Hamas leader Ismail Haniyeh assassinated in Tehran

Hamas political chief Ismail Haniyeh
Hamas chief Ismail Haniyeh left the Gaza Strip in 2019 and had lived in exile in Qatar. -EPA

Hamas leader Ismail Haniyeh has been killed by a pre-dawn air strike in the Iranian capital, Iran and the militant group say, blaming Israel for a shock assassination that risks escalating the conflict even as the US and other nations were scrambling to prevent an all-out regional war.

There was no immediate comment from Israel, which has vowed to kill Haniyeh and other Hamas leaders over the group's October 7 attack on southern Israel.

The strike on Wednesday came just after Haniyeh had attended the inauguration of Iran's new president in Tehran, Iran said.

The dramatic killing of Hamas's top political leader threatened to reverberate on multiple fronts.

The blow of striking Haniyeh in Tehran could trigger direct retaliation against Israel by Iran.

President Masoud Pezeshkian vowed to make Ismail Haniyeh's killers "regret their cowardly action". (AP PHOTO)

Iran's leadership vowed retaliation, with Supreme Leader Ali Khamanei saying avenging the strike was "Tehran's duty" and President Masoud Pezeshkian promising to make the attackers "regret their cowardly action".

The bitter regional rivals had an unprecedented exchange of strikes on each other's soil in April after Israel hit Iran's embassy in Damascus, but international efforts succeeded in containing that cycle of retaliation before it spun out of control.

Hamas could pull out of negotiations for a ceasefire and hostage release deal in the 10-month-old war in Gaza, which US mediators had said were making progress.

And the killing could inflame already heightening tensions between Israel and Iran's powerful Lebanese ally Hezbollah, which international diplomats were trying to contain after a weekend rocket attack that killed 12 young people in the Israeli-controlled Golan Heights.

Hours before the Tehran strike, Israel carried out a rare strike in the Lebanese capital on Tuesday that it said killed a top Hezbollah commander allegedly behind the rocket strike.

Hezbollah, which denied any role in the Golan strike, said it was still searching for the body of Fouad Shukur in the rubble of the building that was hit in a Beirut suburb that is the group's stronghold.

The White House had no immediate reaction to the killing of Haniyeh.

Asked by reporters in Manila about the Tehran strike, US Secretary of Defense Lloyd Austin said he had no "additional information to provide", but he expressed hope for a diplomatic solution on the Israeli-Lebanon border.

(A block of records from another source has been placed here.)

The error bars are numerical, and rounded up. They leave out the functional's own error, which is usually the larger, and all effects of temperature.

```
Our DFT code, r²SCAN+rVV10, the stress and forces of a strained cell: 23 atoms (C2/m at rest), 13×13×1 k-points, 500 eV, 6 s (median of 12 runs) on one NVIDIA H100 GPU
Our DFT code, r²SCAN+rVV10, the forces in the squeezed cell: 23 atoms (C2/m at rest), 11×11×1 k-points, 500 eV, 4 s (median of 47 runs) on one NVIDIA H100 GPU
Our DFT code, r²SCAN+rVV10, the forces in the stretched cell: 23 atoms (C2/m at rest), 11×11×1 k-points, 500 eV, 4 s (median of 47 runs) on one NVIDIA H100 GPU
```

## Surface energies, cleavage and equilibrium shape of Li₂₀Zr₂Ti, polymorph F1

### Set-up

The slabs are cut from polymorph F1, in its state F1-1, as DFT relaxed it. Miller indices refer to the conventional P1 cell with a = 3.082, b = 3.082 and c = 50.257 Å, α = 88.3°, β = 88.3° and γ = 89.8°.

A face's energy γ is what it costs to make a unit of its area, found from a slab with two faces: γ = (E_slab − N e_crystal)/2A, where the slab has N atoms and A is the area of one side. It sets which faces a crystal shows, where it cleaves, and how much small particles or thin films pay for their surface.

The many faces and cuts are ranked first in PET-MAD, an open machine-learned potential trained on r²SCAN, with the D3 dispersion correction added. The faces tried are the lattice's densest planes and those whose planes of atoms lie furthest apart. Each is cut between every two planes of atoms, through a plane whose atoms can be shared between the two sides, and along the path that breaks the weakest bonds, which needn't be flat. Every slab has the crystal's own composition. The lowest cuts are relaxed with their middle held, first in their own symmetry and then after a random shake of 0.1 Å.

### The ranking in PET-MAD

| Face | Spacing of lattice planes (Å) | Widest empty space between planes of atoms (Å) | Faces of its kind, with their opposites |
| --- | --- | --- | --- |
| (001) | 50.22 | 2.46 | 2 |
| (010) | 3.08 | 0.19 | 2 |
| (100) | 3.08 | 0.17 | 2 |
| (011) | 3.08 | 0.17 | 2 |
| (101) | 3.08 | 0.19 | 2 |
| (0 1 −1) | 3.07 | 0.19 | 2 |
| (1 0 −1) | 3.07 | 0.19 | 2 |
| (012) | 3.07 | 0.19 | 2 |
| (102) | 3.07 | 0.18 | 2 |
| (0 1 −2) | 3.05 | 0.22 | 2 |
| (0 1 12) | 2.52 | 2.33 | 2 |
| (1 0 12) | 2.52 | 2.33 | 2 |
| (1 0 −11) | 2.52 | 2.32 | 2 |
| (0 1 −11) | 2.52 | 2.32 | 2 |

For the cuts that were relaxed the program returned the following, with energies in J/m². Each relaxation has at most 90 steps, and a shake is kept only if it gains over 0.02 J/m² and 4%. A result is rejected if an atom moves over 3 Å, atoms come too close, the slab swells by 2.4 Å or its surface energy falls below −0.03 J/m², which may also drop a real reconstruction. Broken bonds are counted for one surface cell, whose area is given. A bond's cutoff is put in the widest gap among that pair's distances in the crystal, between 1.15 and 1.4 times the shortest, which gives 3.82 Å for Li–Li, 3.93 Å for Ti–Ti, 3.78 Å for Ti–Zr, 4.16 Å for Li–Zr and 3.79 Å for Zr–Zr.

| Face | Atoms | Area (Å²) | Like sides | Broken bonds | Largest move (Å) | As cut | Relaxed | Shaken |
| --- | --- | --- | --- | --- | --- | --- | --- | --- |
| (001) | 23 | 9.5 | no | 4 Li–Li | 0.03 | 0.565 | 0.563 | 0.564 |
| (001) | 23 | 9.5 | no | 4 Li–Li | 0.09 | 0.569 | 0.566 | 0.567 |
| (001) | 23 | 9.5 | no | 4 Li–Li | 0.12 | 0.572 | 0.569 | 0.570 |
| (001) | 23 | 9.5 | no | 4 Li–Li | 0.03 | 0.571 | 0.570 | 0.570 |
| (0 1 12) | 92 | 189.5 | no | 4 Li–Zr, 2 Zr–Zr, 4 Ti–Zr, 58 Li–Li, 1 Ti–Ti | 1.17 | 0.816 | 0.795 | 0.795 |
| (1 0 −11) | 92 | 189.3 | no | 4 Ti–Zr, 2 Zr–Zr, 4 Li–Zr, 58 Li–Li, 1 Ti–Ti | 1.17 | 0.818 | 0.796 | 0.796 |
| (0 1 −11) | 92 | 189.3 | no | 4 Ti–Zr, 2 Zr–Zr, 4 Li–Zr, 58 Li–Li, 1 Ti–Ti | 1.17 | 0.819 | 0.798 | 0.798 |
| (1 0 12) | 92 | 189.6 | no | 4 Li–Zr, 2 Zr–Zr, 4 Ti–Zr, 58 Li–Li, 1 Ti–Ti | 0.27 | 0.817 | 0.801 | 0.796 |
| (100) | 69 | 154.8 | no | 58 Li–Li, 4 Li–Zr, 4 Ti–Zr, 1 Ti–Ti, 2 Zr–Zr | 2.19 | 0.861 | 0.816 | 0.816 |
| (1 0 −1) | 69 | 155.4 | no | 58 Li–Li, 4 Li–Zr, 4 Ti–Zr, 1 Ti–Ti, 2 Zr–Zr | 2.09 | 0.869 | 0.818 | 0.818 |
| (011) | 138 | 309.6 | no | 116 Li–Li, 8 Li–Zr, 8 Ti–Zr, 4 Zr–Zr, 2 Ti–Ti | 2.20 | 0.859 | 0.822 | 0.822 |
| (101) | 138 | 309.7 | no | 116 Li–Li, 8 Li–Zr, 8 Ti–Zr, 4 Zr–Zr, 2 Ti–Ti | 2.18 | 0.859 | 0.823 | 0.823 |
| (010) | 138 | 309.6 | no | 116 Li–Li, 8 Li–Zr, 8 Ti–Zr, 2 Ti–Ti, 4 Zr–Zr | 2.21 | 0.859 | 0.823 | 0.823 |
| (0 1 −2) | 69 | 156.5 | no | 4 Ti–Zr, 1 Ti–Ti, 58 Li–Li, 4 Li–Zr, 2 Zr–Zr | 0.86 | 0.869 | 0.823 | 0.823 |
| (0 1 −2) | 138 | 313.0 | no | 8 Ti–Zr, 2 Ti–Ti, 116 Li–Li, 8 Li–Zr, 4 Zr–Zr | 0.85 | 0.869 | 0.824 | 0.824 |
| (0 1 −2) | 69 | 156.5 | no | 58 Li–Li, 4 Li–Zr, 2 Zr–Zr, 4 Ti–Zr, 1 Ti–Ti | 0.87 | 0.869 | 0.824 | 0.824 |
| (0 1 −1) | 69 | 155.4 | no | 58 Li–Li, 4 Li–Zr, 2 Zr–Zr, 4 Ti–Zr, 1 Ti–Ti | 1.35 | 0.865 | 0.825 | 0.825 |
| (0 1 −2) | 69 | 156.5 | no | 58 Li–Li, 4 Li–Zr, 2 Zr–Zr, 4 Ti–Zr, 1 Ti–Ti | 0.65 | 0.869 | 0.826 | 0.826 |
| (101) | 69 | 154.8 | no | 58 Li–Li, 4 Ti–Zr, 2 Zr–Zr, 4 Li–Zr, 1 Ti–Ti | 0.45 | 0.861 | 0.827 | 0.827 |
| (102) | 69 | 155.4 | no | 58 Li–Li, 4 Li–Zr, 4 Ti–Zr, 2 Zr–Zr, 1 Ti–Ti | 0.70 | 0.864 | 0.827 | 0.827 |
| (102) | 138 | 310.9 | no | 116 Li–Li, 8 Li–Zr, 8 Ti–Zr, 4 Zr–Zr, 2 Ti–Ti | 0.70 | 0.864 | 0.827 | 0.827 |
| (011) | 69 | 154.8 | no | 58 Li–Li, 4 Li–Zr, 4 Ti–Zr, 2 Zr–Zr, 1 Ti–Ti | 0.31 | 0.857 | 0.828 | 0.828 |
| (011) | 69 | 154.8 | no | 58 Li–Li, 4 Ti–Zr, 2 Zr–Zr, 4 Li–Zr, 1 Ti–Ti | 0.76 | 0.861 | 0.828 | 0.827 |
| (011) | 138 | 309.6 | no | 8 Ti–Zr, 2 Ti–Ti, 116 Li–Li, 8 Li–Zr, 4 Zr–Zr | 0.31 | 0.857 | 0.828 | 0.828 |
| (100) | 69 | 154.8 | no | 4 Ti–Zr, 1 Ti–Ti, 58 Li–Li, 4 Li–Zr, 2 Zr–Zr | 0.33 | 0.857 | 0.828 | 0.828 |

Ismail Haniyeh was in Tehran for the Iranian president's swearing-in ceremony when he was killed. (AP PHOTO)

"I don't think that war is inevitable," he said.

"I maintain that. I think there's always room and opportunity for diplomacy, and I'd like to see parties pursue those opportunities."

An Israeli military spokesman declined to comment.

Israel has repeatedly vowed to eliminate Hamas leaders wherever they are for the October 7 attack in which Hamas-led militants killed 1200 people and took some 250 others hostage.

Iranian media showed videos of Haniyeh and the Iranian president hugging after Pezeshkian's inauguration ceremony on Tuesday.

Hours later, the strike hit a residence Haniyeh uses in Tehran, killing him, Hamas said.

Hamas spokesman Sami Abu Zuhri said Haniyeh's killing would not affect the group, adding Israel was "spreading chaos and evil" in the region.

"The occupation will not succeed in achieving its goals," he told the Associated Press.

Along with October 7 mastermind Yehya Sinwar, left, Ismail Haniyeh was among Hamas' top leaders. (AP PHOTO)

Haniyeh left the Gaza Strip in 2019 and had lived in exile in Qatar.

The top Hamas leader in Gaza is Yehya Sinwar, who masterminded the October 7 attack.

Taher al-Nounou, Haniyeh's media adviser, told Al-Jazeera TV: "This is a turning point for the conflict."

He said Israel and "those who stand with it - and by this we mean the United States" would bear responsibility.

In the West Bank, the internationally backed Palestinian President Mahmoud Abbas condemned Haniyeh's killing, calling it a "cowardly act and dangerous development".

In April, an Israeli air strike in Gaza killed three of Haniyeh's sons and four of his grandchildren.

In an interview with the Al Jazeera satellite channel at the time, Haniyeh said the killings would not pressure Hamas into softening its positions amid ongoing ceasefire negotiations with Israel.

In Israel's war against Hamas since the October attack, more than 39,360 Palestinians have been killed and more than 90,900 wounded, according to the Gaza health ministry, whose count does not differentiate between civilians and combatants.